Not only our API can throw an error, but also other components. This is why the component <NuxtErrorBoundary> was introduced. I'm unsure about its effectiveness compared to the vue lifecycle onError, but all these things need to go in here as part of an error-reporting strategy. More on this: https://nuxt.com/docs/getting-started/error-handling#errors-during-the-vue-rendering-lifecycle-ssr-spa
I see 3 categories of errors, which should be handled and logged differently:
- User relevant errors - the user has done something wrong. These errors should be shown to the user. Logging is not that relevant, because its nothing we should deal with, but maybe good to have them logged somewhere to improve UX by updating user-flows to avoid them. I don't see many cases for this being possible, because we only have limited space for user-input.
- Errors within this application (4-axis https://youtu.be/AdMqCUhvRz8?t=1201 - 4 min). Fatal errors will mostly be Electron internal, but the non-fatal ones are ours to deal with, which I wouldn't care much about as of now. Explicit ones can be logged, and for implicit ones monitoring system resources and user response can help.
- Errors in the API. While also part of non-fatal errors (explicit or implicit), both should IMO not be logged by this instance, but by the API. This includes an API not responding (could be our problem - API is down - or the users - network is disconnected) or returning a 5xx error-code.
A plan for the strategy of handling all errors: For 1st we will need a way to report those errors, which should be discussed with @sclausendk. For 2nd and 3rd, we need a system to centrally report errors and exceptions but also to monitor abnormal system behavior. Logs of the 2nd category should be logged distinguishable from the 3rd. A set of developers should have access to the mentioned system and within a given time-frame (e.g. each month) have a look at the errors logged there and define action-items for handling them.

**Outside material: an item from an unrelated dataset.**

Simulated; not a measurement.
{"formula": "KErW2O8", "space_group": "C2/c", "property": "surface energy and band edges", "of": {"face": "(1 1 0)", "termination": "O, with 2 O at 0.20 Å beneath it as cut"}, "method": {"name": "r²SCAN on a slab, with HSE06 for the band edges that are marked so", "program": "our DFT code", "known_error": "In our tests on ten faces, ionisation energies were on average 0.4 eV off in HSE06 and 0.8 in r²SCAN, and up to 1.1 and 1.7 too low (MgO), and seven faces' affinities 0.3 and 0.4 eV off on average, and up to 0.9 and 1.2; the surface energy is untested."}, "notes": ["The band edges are the crystal's own, and leave out the face's states in the gap.", "The cut breaks 8.2 W–O (1.96 to 2.10 Å), 4.1 Er–O (2.69 Å) and 4.1 K–O (2.77 Å) bonds per nm², for the two new faces together.", "The band edges leave out the 4f levels of Er, which may really lie in the gap and set the ionisation energy or the affinity.", "The slab is bare and stoichiometric. A learned potential (PET-OMat) chose its cut and starting positions, from which r²SCAN relaxed it, with its middle held. A reconstruction may have been missed.", "The values leave out spin–orbit coupling.", "The remaining notes are on the crystal's structure and ground state.", "Er is calculated as trivalent, with its 4f electrons held in the core, so their moment and levels are left out. Its PAW file is pslibrary's, regenerated with an added f projector that was set by agreement with VASP.", "The gap in r²SCAN is usually too narrow, but the 4f levels that are left out, above all Pr's and Tb's, can really lie inside a wide gap, and make the real one narrower still.", "The ground state's values with spin–orbit coupling are our DFT code's without it, plus the changes that VASP finds in r²SCAN, since our DFT code can't add it with our PAW files that hold 4f electrons in the core."], "caution": "Some of these results are doubtful; see the notes after them.", "values": {"surface_energy_J_per_m2": 0.73, "ionisation_energy_eV": 7.32, "electron_affinity_eV": 3.25, "ionisation_energy_hse06_eV": 8.04, "electron_affinity_hse06_eV": 2.92, "gap_at_face_eV": 3.64, "filled_surface_states_above_valence_top_eV": 0.43, "tensile_surface_stress_averaged_over_directions_N_per_m": 1.2, "outer_atoms_move_out_from_slab_middle_A": {"O": 0.01}}, "structure": {"cell": {"a": 10.614, "b": 10.287, "c": 7.516, "beta": 130.8}, "sites": [["K", "4e", 0, 0.2006, 0.25], ["Er", "4e", 0, 0.7722, 0.25], ["W", "8f", 0.1974, 0.5005, 0.7361], ["O", "8f", 0.0232, 0.391, 0.9692], ["O", "8f", 0.125, 0.0825, 0.6885], ["O", "8f", 0.1918, 0.4236, 0.4443], ["O", "8f", 0.2235, 0.1579, 0.1231]], "relaxed_in": "r²SCAN", "starting_structure": "a calculated one from the Materials Project", "slab": {"atoms": 72, "thickness_A": 19.0, "surface_cell": {"a": 7.52, "b": 7.39, "gamma": 62.0}}}, "ground_state": {"method": "r²SCAN", "program": "our DFT code", "energy_above_hull_meV_per_atom": 0, "magnetic_order_without_4f_moments": "none"}, "notes_on_the_results": {"notes": ["The surface stress isn't converged with thickness: a thinner slab gives 0.6 N/m."]}, "run_times": {"this_property": ["The learned potential PET-OMat, first guess at the structure, which DFT may not use (24 atoms): 16 s on 4 vCPUs (AMD EPYC).", "The learned potential PET-OMat, screening and relaxations of candidate slabs, 3 runs (at most 128 atoms): from 3.2 min (1 face) to 12 min (12 faces) on 16 vCPUs, summing to 19 min.", "Our DFT code, r²SCAN relaxation in a fixed cell, 6 runs (cell with vacuum): from 33 s (48 atoms, 9 k-points, 8 steps) to 93 s (120 atoms, 6 k-points, 7 steps) on 16 vCPUs, summing to 5.7 min.", "Our DFT code, r²SCAN single point, 8 runs (cell with vacuum): from 10 s (48 atoms, 4 k-points) to 47 s (120 atoms, 6 k-points) on 16 vCPUs, summing to 3.0 min.", "Our DFT code, r²SCAN single point, 4 runs: from 13 s (24 atoms, 36 k-points) to 19 s (48 atoms, 4 k-points, cell with vacuum) on 4 vCPUs (AMD EPYC), summing to 58 s.", "Our DFT code, r²SCAN single point with band energies, 3 runs (cell with vacuum): from 48 s (72 atoms, 9 k-points, bands at 20 k-points) to 3.2 min (120 atoms, 6 k-points, bands at 17 k-points) on 16 vCPUs, summing to 5.0 min.", "Our DFT code, r²SCAN single point with band energies, 2 runs (24 atoms, bands at 1 k-point): 8 s (16 k-points) and 8 s (3×3×3 k-mesh) on 4 vCPUs (AMD EPYC).", "Our DFT code, HSE06 single point with band energies (24 atoms, 16 k-points, bands at 2 k-points): 68 s on 16 vCPUs (AMD EPYC).", "Our DFT code, HSE06 single point, 2 runs (48 atoms, 4 k-points, cell with vacuum): 7.8 to 11 min each on 16 vCPUs (AMD EPYC).", "Our DFT code, HSE06 single point (72 atoms, 4 k-points, cell with vacuum): 24 min on 32 vCPUs (AMD EPYC).", "Together these used 27 vCPU-hours.", "These runs were for 3 cuts of its faces together."]}}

Development-tasks I see to fulfill the plan above:
- Decide on a system for reporting errors and logs and implementing it for Web and Electron.

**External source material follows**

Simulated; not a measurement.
{"formula": "Rb3Ag2ZnF9", "space_group": "P-3m1", "property": "refractive index and optical absorption", "method": {"name": "r²SCAN by independent particles, moved to HSE06's gap, without excitons, local fields, phonons or spin–orbit coupling", "program": "dft", "known_error": "We have no test on magnets, and in our tests on 54 other crystals with direct gaps over 1.2 eV, it missed the refractive index measured below the gap by 3% on average."}, "notes": ["The onsets share the error of HSE06's gap. We have no test on such magnets, and in our tests on 44 magnetic insulators of 3d metals HSE06 missed the measured gap by 0.7 eV on average.", "The remaining notes are on the crystal's structure and ground state.", "r²SCAN can choose the wrong magnetic order, or give one to a crystal that really has none."], "caution": "Some of these results are doubtful; see the notes after them.", "structure": {"cell": {"a": 6.039, "c": 7.406}, "sites": [["Rb", "1a", 0, 0, 0], ["Rb", "2d", "1/3", "2/3", 0.3354], ["Ag", "2d", "1/3", "2/3", 0.8253], ["Zn", "1b", 0, 0, 0.5], ["F", "3e", 0.5, 0, 0], ["F", "6i", 0.1575, 0.8425, 0.6568]], "relaxed_in": "r²SCAN", "starting_structure": "a calculated one from the Alexandria database"}, "values": {"refractive_index_at_long_wavelengths": 3.83, "electronic_permittivity": 14.7, "refractive_index_at_589_nm": 0.32, "refractive_index_at_589_nm_by_polarisation": {"across c": 0.18, "along c": 0.53}, "birefringence_at_long_wavelengths": 0.896, "birefringence_at_589_nm": 0.345, "abbe_number": null, "onset_of_direct_absorption_at_1_per_μm_eV": 0.5, "onset_above_band_gap_eV": 0.13, "onset_of_direct_absorption_at_10_per_μm_eV": 0.73, "direct_absorption_at_589_nm_per_μm": 31, "efficiency_of_an_ideal_solar_cell_0.5_μm_thick_by_direct_absorption_percent": 8.3}, "ground_state": {"method": "r²SCAN", "program": "dft", "energy_above_hull_meV_per_atom": 9, "magnetic_order": "antiferromagnetic"}, "notes_on_the_results": {"notes": ["Every transition is moved up by 0.35 eV, which makes the least direct gap 0.50 eV, as in HSE06. The band gap in HSE06 is 0.37 eV, and without phonons nothing is absorbed between the two.", "The transition across r²SCAN's least direct gap is weak: its Kane energy 2|p|²/m is 0.25 eV, as a mean over polarisations (0.16 across c and 0.42 along c). No transition at that point up to 3.0 eV higher has a mean Kane energy of 1 eV.", "Some polarisation reaches 1 per μm at 0.50 eV, and at 0.62 eV all of them do, a spread of 0.12 eV.", "Up to 8 eV, the mean ε₂, smoothed by 0.1 eV, has peaks of 27 at 0.9 eV and 0.50 at 3.2 eV.", "Light of 589 nm lies above the direct gap, so the index there is the real part of a complex one, which we haven't tested and which can change fast with the wavelength. The mean index doesn't rise from 656 nm to 486, where it is 0.43 and 0.20, so it has no Abbe number.", "Sunlight (AM1.5G) offers 67.2 mA/cm² above the band gap of 0.37 eV, of which a film 500 nm thick on a mirror, with no reflection at its front, absorbs 66.5 by direct transitions. With only the radiative loss of a perfect absorber with that gap, a film's efficiency would be 8.3%. That is as uncertain as the absorption near the edge.", "The shift exceeds the gap that it corrects, so the strength of the absorption near the edge is uncertain. Where that absorption is strong, the index is uncertain too, even at long wavelengths. In a magnet one shift for all transitions is crude, and those within an ion's own shell, which colour many such crystals, are missing. Its magnetic order, with its orbitals, has less symmetry than the given structure, and so adds to any difference between polarisations. Domains, or warmth, would average that part out.", "The order of its spins splits polarisations that the given structure makes alike, so the spread of the onsets is unsure, and the birefringence may owe something to that order.", "The remaining notes are on the crystal's structure and ground state.", "In its magnetic order, a distortion strains the crystal by up to 0.9% and shifts atoms by up to 0.03 Å, which is averaged out in the structure that is given.", "Without a U, the gap in r²SCAN of a compound with moments on an open d shell can be several times too narrow."]}, "run_times": {"this_property": ["HSE06 single point with band energies, 3 runs (30 atoms, 18 k-points, spin-polarised): from 1.7 min (bands at 5 k-points) to 2.6 min (bands at 11 k-points) on 16 vCPUs (Intel Xeon), summing to 6.7 min.", "PBEsol+U single point, 6 runs (30 atoms, 8 k-points, spin-polarised): 14 to 18 s each on 4 vCPUs (Intel Xeon), summing to 95 s.", "PBEsol+U search for the lowest filling of the orbitals (30 atoms, 8 k-points, spin-polarised, light settings): 42 s on 4 vCPUs (Intel Xeon).", "r²SCAN single point with independent-particle optics (30 atoms, 72 k-points, 237 bands, k·p interpolation between the k-points, spin-polarised): 1.8 min on 16 vCPUs (Intel Xeon).", "r²SCAN single point with independent-particle optics (30 atoms, 72 k-points, 1 k-point for the optics, 35 empty bands, spin-polarised): 1.8 min on 16 vCPUs (Intel Xeon).", "Together these used 2.9 vCPU-hours."]}}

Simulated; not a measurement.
{"formula": "Fr2KScF6", "space_group": "Fm-3m", "property": "relaxed structure and formation energy", "method": {"name": "r²SCAN", "program": "dft", "known_error": "On oxides and halides in our tests, it missed measured formation enthalpies by 0.07 eV per atom and volumes by 1% on average."}, "notes": ["A learned potential took the relaxation's first steps, and DFT finished it. No distortion of lower symmetry was looked for, except any that an order of spins or orbitals brings, so the crystal may be unstable against one.", "The values with spin–orbit coupling rest on a further run, with no atom moved. All the others leave it out.", "The hull is built from a list of measured and predicted phases of these elements, in the same method. Most of those were relaxed by a learned potential and then loosely by DFT, which in a few left the potential's cell as it was.", "Our list of phases has no other structure of this formula, so none was compared.", "Nearly all the compounds of Fr from which the hull is built are copies of like elements' compounds, so a missing competing phase is likelier than usual.", "Francium has no stable isotope, so this crystal is radioactive.", "The gap of a halide in r²SCAN is typically 25 to 35% too narrow, by our tests.", "With spin–orbit coupling a gap in r²SCAN is usually too narrow, so it needn't be nearer the real one than the gap without."], "structure": {"cell": {"a": 9.265}, "sites": [["Fr", "8c", 0.25, 0.25, 0.25], ["K", "4a", 0, 0, 0], ["Sc", "4b", 0.5, 0.5, 0.5], ["F", "24e", 0.2813, 0, 0]], "relaxed_in": "r²SCAN", "before_relaxation": {"source": "a guess, made by putting other elements into another crystal's structure, with its cell estimated from like compounds, by learned potentials and a fit to DFT's volumes", "space_group": "Fm-3m", "cell": {"a": 9.296}, "sites": [["Fr", "8c", 0.25, 0.25, 0.25], ["K", "4a", 0, 0, 0], ["Sc", "4b", 0.5, 0.5, 0.5], ["F", "24e", 0.2795, 0, 0]]}}, "values": {"formation_energy_eV_per_atom": -3.562, "energy_above_hull_meV_per_atom": 0, "band_gap_eV": 7.49, "gap_is_direct": false, "least_direct_gap_eV": 7.52, "density_g_per_cm3": 5.38, "volume_Å3_per_atom": 19.88, "magnetic_order": "none", "formation_energy_with_spin_orbit_eV_per_atom": -3.561, "band_gap_with_spin_orbit_eV": 7.32, "least_direct_gap_with_spin_orbit_eV": 7.33, "dimensions_of_bonding": 3, "is_polar": false, "nearest_neighbours_Å": {"Sc–F": 2.03, "K–F": 2.61, "Fr–F": 3.29}, "neighbours": {"Fr": "12 F at 3.29 Å [FrF₁₂ cuboctahedron]", "K": "6 F at 2.61 Å [KF₆ octahedron]", "Sc": "6 F at 2.03 Å [ScF₆ octahedron]", "F": "1 Sc at 2.03 Å, 1 K at 2.61 Å and 4 Fr at 3.29 Å"}, "lowest_mixture_of_other_formulas": [{"formula": "Fr3ScF6", "space_group": "P4/mnc", "share_of_atoms": 0.667, "formation_energy_eV_per_atom": -3.49, "structure_is_by_analogy": true}, {"formula": "K3ScF6", "space_group": "P2_1/c", "share_of_atoms": 0.333, "formation_energy_eV_per_atom": -3.566, "structure_is_by_analogy": true}], "energy_above_that_mixture_meV_per_atom": -46}, "notes_on_the_results": {"notes": ["The formation energy is relative to bcc Fr (a calculated form, as the solid has never been made), bcc K, hcp Sc (ferromagnetic in r²SCAN, unlike the real metal; the moments lower that metal by about 40 meV per Sc atom) and F₂ molecules.", "The relaxed crystal is itself among the listed phases, one built by analogy with a form of Cs₂KScF₆.", "No moments survive from a start with parallel spins.", "The band gap is indirect, from a point near k = (0.57, 0.57, 0) to Γ. The least direct gap lies at Γ. Here k is in the reciprocal axes of the conventional cell."]}, "run_times": {"relaxation_and_ground_state": ["The learned potential PET-MAD, first guess at the structure, which DFT may not use (10 atoms): 10 s on 4 vCPUs (Intel Xeon).", "r²SCAN single point, 3 runs (10 atoms): from 3 s (3×3×3 k-mesh) to 11 s (4×4×4 k-mesh, spin-polarised) on 4 vCPUs (AMD EPYC), summing to 19 s.", "r²SCAN relaxation (10 atoms, 4×4×4 k-mesh, 5 steps): 15 s on 4 vCPUs (AMD EPYC).", "r²SCAN single point with band energies, 2 runs (10 atoms, 4×4×4 k-mesh): 4 s (bands at 9 k-points) and 7 s (bands at 33 k-points) on 4 vCPUs (AMD EPYC).", "r²SCAN+SOC single point with band energies (10 atoms, 3×3×3 k-mesh, bands at 8 k-points): 19 s on 4 vCPUs (AMD EPYC).", "r²SCAN+SOC single point with band energies (10 atoms, 3×3×3 k-mesh, with a search for the band edges over many further k-points): 43 s on 16 vCPUs (Intel Xeon).", "Together these used 16 vCPU-minutes."]}}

- (low) Find out if there's a way of logging and reporting fatal errors (e.g. MacOS has crash-reports)
- (low) Define which system-metrics and user-actions to log to supervise implicit, non-fatal errors.
Next Steps: This is just a set of ideas I have. @kkuepper Would be nice to get your opinion on this.
Something like Bugsnag or Sentry could be nice, but I don't think they are self-hostable if that's a requirement.
I'd like to use ApplicationInsights for logging since we use that in the other projects as well. It probably makes sense that I set this up. Sometimes it makes sense to use a more native solution for crash reporting. E.g. we use AppCenter for our Xamarin apps. That might be necessary in addition to ApplicationInsights, since it can't always be guaranteed that we manage to log to ApplicationInsights.
Do you have some examples for User relevant errors? Do you mean searching for something that doesn't exist and show a message that there are no results?
Do you have some examples for User relevant errors?
In general everything the user has access to change something - any kind of input. Search shouldn't have user-related errors (e.g. an empty search result is not an error), but when creating a playlist where one with the same name already exists is something we might not want to allow ... Another example is when opening a link which cannot be resolved by the router. The above is just a very general statement from my side. You could categorize them as explicit non-fatal errors on the 4-axis, but I still see them in a different responsibility - of the user.
Should this be discussed at the upcoming frivillighetshelg? Would be nice to get something working (ref #270).
@sifferhans yes. that's a good idea. I will be joining remotely. Your comment makes it sound like you'll be working on bmm-web as well?
@sifferhans yes. that's a good idea. I will be joining remotely. Your comment makes it sound like you'll be working on bmm-web as well?
I planned to, but i was needed in the orchestra under the easter camp, and we're using the frivillighetshelg for practice 😅 So I cannot join this time either, but I am planning to join next FH 👍🏼
Is this still relevant now that we are using Sentry?
@sifferhans I don't think that just by using Sentry, you get your error handling strategy magically answered. Furthermore, there are some types of error where I don't know if you can cover those by Sentry (e.g. crashes of the application or all of the implicit non-fatal errors).
Maybe it would be good to meet and talk a bit about the expected outcome of this issue.
I agree that just saying Sentry is not enough.
The realistic answer is that we're logging certain errors to ApplicationInsights and that Karsten tries to pay attention if something unusual happens. Below is a chart of the past months and the number of "errors" is pretty stable.
There's also a table with counts from February 1st to March 28th if you want to read the actual error:
Fact is that bmm-web has been in production for almost 1 year and if there were many critical errors, we would have fixed them by now. Therefore I will close this issue and we can rather create more specific issues e.g. #576 .